Aug. 22, 2014 – With every big win comes a choice: cash or annuity? You’ll often hear of jackpot winners choosing the “cash option” for their prize, which is a much smaller payment than the number advertised in retailer windows.
Case in point: Kelsey Zachow, a 24-year-old single mom from Michigan, claimed her $66 million Mega Millions jackpot earlier this month. Zachow chose the $37 million cash option for her prize – only about 56 percent of the annuity prize she could have taken.
Naturally, many people wonder where the other 40-ish percent of the prize went. It’s doesn’t go to taxes, because cash prizes are still subject to state and federal taxes – Zachow received about $27 million after paying taxes on her cash prize.
It doesn’t line anyone’s pockets, it isn’t put back into the game, and cash values aren’t so much lower as a penalty for instant gratification.
In fact, that other 40-ish percent doesn’t really exist.
The cash value of a jackpot prize is all of the money the lottery collects from ticket sales. Winners who choose to take the lump-sum payment get all that money, minus taxes, and can do what they want with it.
Annuity prizes are “worth” more because the lottery takes the cash they have from ticket sales and invests it all at once – before taxes – and pays the interest gains back to the winner.
The annuity prize option could reduce the tax burden on jackpot winners, simply because they’re receiving less money over a longer period of time.

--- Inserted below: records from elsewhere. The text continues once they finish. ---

Computed values

r2SCAN meta-GGA predicts that an O atom (bonded to 1 In and 2 Zn; 2.55 Å from the defect) at an O vacancy holding one H (charge -1; as H on metal; the missing O was bonded to 1 In, 2 Ga and 1 Zn; nearest metals Ga at 1.7 Å, Ga at 1.7 Å, Zn at 1.9 Å, In at 2.6 Å and Ga at 3.2 Å) in amorphous In-Ga-Zn oxide (In:Ga:Zn = 1:3:6) (remark: such values missed their lab check; a learned potential made the glass; metals trap two of the electrons, and in HSE06 such forms are almost never as stable as charge +1) has a C_Q(¹⁷O) of -3.35 MHz and an asymmetry η$_{Q}$ of the quadrupole coupling tensor of 0.77.
RPBE//rev-vdW-DF2 gives the reaction Mo(PhEt)* + O* → Mo(cyclo[C(CHCH3)CHCHCHCHCH])* + OH* on Mo(110) (PhEt: ethylbenzene) an activation energy E$_{a}$ (reference: reactants adsorbed separately) of 1.51 eV.
PBEsol + Boltzmann transport with a constant mean free path gives Cu3SbS4 in Pmn21 (r2SCAN structure, axes c < b < a) (remark: not checked against measurements; its Fermi surface is small, so slight doping could change this greatly; it has a gap, or nearly one, in some functional, so may be no metal) a transverse orbital magnetoresistance Δρ/ρ at Bλ = 100 T nm (averaged over three axes) of 2.9 %, a transverse orbital magnetoresistance Δρ/ρ at Bλ = 1000 T nm (averaged over three axes) of 120 %, an ordinary (orbital) longitudinal magnetoresistance averaged over three axes at a field–mean-free-path product of 100 T nm of 0.39 % and an ordinary (orbital) longitudinal magnetoresistance averaged over three axes at a field–mean-free-path product of 1000 T nm of 2.2 %.
scalar-relativistic LDA gives a neutral Na atom interacting with a neutral Ca atom in vacuum (lowest-energy state found, zero impact parameter, as a function of c.m. collision energy) (remark: not checked against measurements) a minimum interatomic separation R$_{min}$ in a collision at 1 eV of 2.367 Å, a minimum interatomic separation R$_{min}$ in a collision at 3 eV of 1.916 Å, a minimum interatomic separation R$_{min}$ in a collision at 10 eV of 1.499 Å, a minimum interatomic separation R$_{min}$ in a collision at 30 eV of 1.193 Å, a minimum interatomic separation R$_{min}$ in a collision at 100 eV of 0.856 Å and a minimum interatomic separation R$_{min}$ in a collision at 300 eV of 0.607 Å.
r2SCAN with semicore states gives an O atom (bonded to 1 In, 2 Ga and 1 Zn at 1.87 to 2.43 Å) in amorphous 2:2:1 indium-gallium-zinc oxide (melt-quench model no. 6, without defects) (remark: such values missed their lab check; a learned potential made the glass; the sign means little, as η is near 1) a C_Q(¹⁷O) of -3.39 MHz.
HSE06 on r2SCAN geometries gives a Ga atom (neighbours O at 1.82, 1.84, 1.87 and 1.93 Å; nearest metal Zn at 2.98 Å; 4.17 Å from the defect) at an O vacancy (charge +1; the missing O was bonded to 1 In, 1 Ga and 1 Zn; nearest metals Ga at 1.7 Å, In at 2.1 Å, Zn at 2.4 Å, In at 3.5 Å and In at 3.5 Å) in amorphous In-Ga-Zn oxide (In:Ga:Zn = 1:1:4) (remark: not checked against measurements; a learned potential made the glass; it may ionize in a larger cell; this method's Ga and In couplings were 30 to 70% too small in two measured radicals; the isotropic part lacks core polarization; this form is never the stable one in HSE06) a ⁶⁹Ga isotropic hyperfine coupling constant of 58.9 MHz, a smallest-magnitude principal value of the ⁶⁹Ga hyperfine tensor of 56.4 MHz, a ⁶⁹Ga HFC tensor principal value of intermediate magnitude of 56.5 MHz and a ⁶⁹Ga hyperfine coupling A$_{zz}$ (largest-magnitude principal value) of 63.9 MHz.
r2SCAN+rVV10 with HSE06 band edges predicts that interstitial Cr in h-BN in P63/mmc (with the pure elements as reservoirs) (remark: a lower state may be missing; not checked against measurements) has a defect formation energy at mid-gap of 3.59 eV and an equilibrium charge state for a mid-gap Fermi level of 1 e.
r2SCAN+rVV10 predicts that a freestanding (11$\bar{2}$0)-oriented film of wurtzite ZnO (P63mc, 10 cation layers thick) (bare slab subjected to a biaxial strain of -2%) (remark: not checked against measurements) has an out-of-plane distance between metal-ion layers 1 and 2, numbered from each free surface and averaged over the two of 1.402 Å, an out-of-plane distance between metal-ion layers 2 and 3, numbered from each free surface and averaged over the two of 1.721 Å, an out-of-plane distance between metal-ion layers 3 and 4, numbered from each free surface and averaged over the two of 1.629 Å, an out-of-plane distance between metal-ion layers 4 and 5, numbered from each free surface and averaged over the two of 1.670 Å and an out-of-plane distance between metal-ion layers 5 and 6, numbered from each free surface and averaged over the two of 1.646 Å.
r2SCAN+rVV10//rev-vdW-DF2 gives the elementary step *N(CH$_{3}$)$_{2}$ + *NH$_{3}$ → *HN(CH$_{3}$)$_{2}$ + *NH$_{2}$ on the W(110) surface (remark: the same calculation in rev-vdW-DF2 missed its lab check) an activation energy E$_{a}$ (reference: reactants adsorbed separately) of 0.83 eV.
ωB97X-D3(BJ) gives gaseous GeCl2(OiPr) (name: dichloro(isopropoxo)germanium) a minimum Ge–Cl distance between central atom and ligand of 2.145 Å, a maximum centre-to-ligand Ge–Cl distance of 2.164 Å, a Ge–O interatomic distance of 1.761 Å, a θ_Cl-Ge-Cl of 109 degrees, a minimum Cl-Ge-O angle of 105 degrees and a max. bond angle Cl-Ge-O of 108 degrees.
rev-vdW-DF2 gives the CoO(CH$_{2}$CHCH$_{2}$) adsorbate on Co(0001) (remark: this method missed its lab check) a formation energy referenced to solid Co and gas-phase CH$_{4}$, H$_{2}$O and H$_{2}$ of 2.57 eV.
ωB97X-D3(BJ) predicts that gaseous B(iPr)Cl2 (name: dichloro(isopropyl)borane) has a ZPE of 2.754 eV.
LAK on r2SCAN geometries predicts that an O atom (bonded to 3 In; 2.73 Å from the defect) at interstitial H (charge -1; as H on metal; nearest metals In at 1.9 Å, In at 2.1 Å, In at 3.0 Å, Zn at 3.3 Å and Ga at 3.6 Å) in amorphous In-Ga-Zn oxide (In:Ga:Zn = 4:2:3) (remark: such values missed their lab check; a learned potential made the glass; usually not the lowest form at this charge) has a C_Q(¹⁷O) of 4.71 MHz.
ωB97M(2)//PBE0-D3(BJ) predicts that the gas-phase reaction Ag(iPr-amd) + H2O → Ag(OH) + HiPr-amd (iPr-amd: N,N'-diisopropylacetamidinato) (remark: not checked against measurements; the saddle lies below the separated products; the reactants first form a complex; the barrier from the reactants' complex may be much higher) has an enthalpy of activation, ΔH‡, at T = 298 K for a single step, with separated reactants as the zero of enthalpy of -59.4 kJ/mol.
r2SCAN meta-GGA gives an In atom (with a share of the trapped electrons; neighbours O at 2.12, 2.16, 2.21 and 2.24 Å; nearest metal Ga at 2.77 Å; 2.04 Å from the defect) at an O vacancy (charge 0; the missing O was bonded to 2 In, 1 Ga and 1 Zn; nearest metals Ga at 1.3 Å, In at 2.0 Å, In at 2.4 Å, Zn at 2.5 Å and In at 3.5 Å) in amorphous 4:1:1 indium-gallium-zinc oxide (remark: such values missed their lab check, which had only other elements; a learned potential made the glass) a C_Q(¹¹⁵In) of 327 MHz and an asymmetry η$_{Q}$ of the quadrupole coupling tensor of 0.52.
LAK gives a Ti vacancy in a stack of monoclinic ZrO2(010) between TiN(001) electrodes with 5.5 more O per nm² (4.3 Å inside the electrode from interface 1, at a site bonded to 6 N, 9.2×10¹³ per cm²) (remark: one site in one model; only its sign was checked against measurements) a Δφ$_{bn}$ (positive if EWF rises) of 0.02 eV.
PBE0-D3(BJ)//ωB97X-D3(BJ) predicts that gaseous IrBr⁺ (quartet, cation of: iridium monobromide) (remark: the doublet is spin-contaminated, so the true gap may differ much) has an electronic energy of the doublet relative to the quartet of 0.50 eV.
r2SCAN with a full core hole predicts that an O atom (neighbours Zn at 1.84 Å (which has 4 O), Zn at 1.87 Å (4 O), In at 2.11 Å (5 O)) in a-InGaZnO$_{4}$ (low density, 5.53 g/cc) (quenched structure 3, no defects, broadening of 1 eV, energy axis shifted so the ZnO peak matches experiment) (remark: such values missed their lab check; a learned potential made the glass) has an oxygen K-edge photoabsorption onset (defined by σ reaching 0.25 Mb) of 531.53 eV, a centre of gravity of the oxygen K-edge X-ray absorption spectrum over 528–548 eV of 538.71 eV, an O K-edge XAS peak position (1st of 5 peaks) of 533.2 eV, an O K-edge absorption peak energy (2nd of 5 peaks) of 536.7 eV, a position of the 3rd of 5 oxygen K-edge X-ray absorption peaks of 538.9 eV and an energy of the 4th of 5 peaks in the oxygen K-edge X-ray absorption spectrum of 544.5 eV.
r2SCAN+rVV10 predicts that HfO$_{2}$:Gd,Ce (P21/c monoclinic), Gd on 12.5% and Ce on 6.25% of cation sites, compensating vacancies on 3.12% of O sites (zero pressure, one Hf$_{26}$Gd$_{4}$Ce$_{2}$O$_{62}$ SQS) has a mean static k value at fixed strain of 18.5, a smallest principal static relative permittivity, strain-clamped of 16.6, an intermediate principal value of the clamped static dielectric tensor of 18.4 and a highest principal static k value at fixed strain of 20.6.
ωB97M-V//ωB97X-D3(BJ) predicts that dissociative electron attachment to gas-phase CO(OH)$_{2}$ yielding HOCO$_{2}$⁻ + H (parent molecule: carbonic acid) (remark: not checked against measurements) has a thermochemical reaction threshold ΔE(0 K) of 1.04 eV.
rev-vdW-DF2 gives CH$_{2}$CNCH adsorbed on the Al-terminated RuAl(100) surface a closest C(ads)–Al(surf) contact of 2.03 Å, a d_C–H of the adsorbed species of 1.10 Å, a d_C–N of the adsorbed species of 1.28 Å and an intramolecular C–C bond length of the adsorbed species of 1.46 Å.
PBEsol+SOC + Landauer transport predicts that the Σ17 (410)[001] symmetric tilt grain boundary in bcc Ta (remark: the same calculation in r2SCAN missed its lab check) has a resistance-area product of 0.592 fΩ m², a mean probability of electron backscattering at the interface of 51.7 % and a Landauer G/A of 0.8722 ×10¹⁵ S/m².
PW6B95-D3(BJ)//ωB97X-D3(BJ) gives the entrance-channel complex of the gas-phase MoO$_{2}$Br$_{2}$ + NH$_{3}$ → MoO(NH$_{2}$)(OH)Br$_{2}$ addition (S = 0) (remark: not checked against measurements) a H(298 K) − ΣH(free reactants, 298 K) of -60.8 kJ/mol.
binary-encounter-Bethe (BEB) theory on Hartree-Fock orbitals with an ωB97M-V threshold gives gaseous MoCl3(NEt2) (name: trichloro(diethylamido)molybdenum) (remark: not checked against measurements; Hartree-Fock's electronic state may differ from DFT's) an electron-impact total ionization cross section (TICS) at 8 eV of 0.00516 Å², an electron-impact total ionization cross section (TICS) at 10 eV of 0.200 Å², an electron-impact total ionization cross section (TICS) at 12 eV of 0.533 Å², an electron-impact total ionization cross section (TICS) at 15 eV of 2.65 Å², an electron-impact total ionization cross section (TICS) at 20 eV of 8.28 Å² and an electron-impact total ionization cross section (TICS) at 30 eV of 16.5 Å².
First-principles data

| Compound | Space group | Functional | Remark | ΔEf [eV/atom] |
|---|---|---|---|---|
| HfNbCAl | P63mc | MS2 | doubtful: it includes the strain energy of another functional's geometry | -0.66 |
| MgHg3O4 | P-43m | HSE06 hybrid DFT | - | -0.74 |
| Ba4ZnCd3Sn4 | Imm2 | HSE06 hybrid DFT | - | -0.62 |
| HfZrMo4 | F-43m | TPSS | - | -0.13 |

However, a lot can happen in the 29 years it takes to collect a Powerball annuity prize.
Even though each check increases by 4 percent to keep up with inflation, most tax experts say taxes are likely to increase in the future as the government tries to whittle away the deficit.
A CBS News report from March 2013 comparing cash prizes to annuity prizes cited a Vanguard study, which showed that lump-sum investments generally bring better returns than annuities.
The study was careful to point out, however, that it all depends on the market when a big winner starts investing their new money.
And of course, it depends on the winner and what they choose to do with their windfall.
In the end, when you’re finally holding that giant check and trying to decide Cash or Annuity, it can all boil down to a fairly simple question.
Do you want a chance to invest your money and live off the interest, or would you rather have guaranteed income – by the millions – for 30 years?
And you thought picking the right numbers was hard.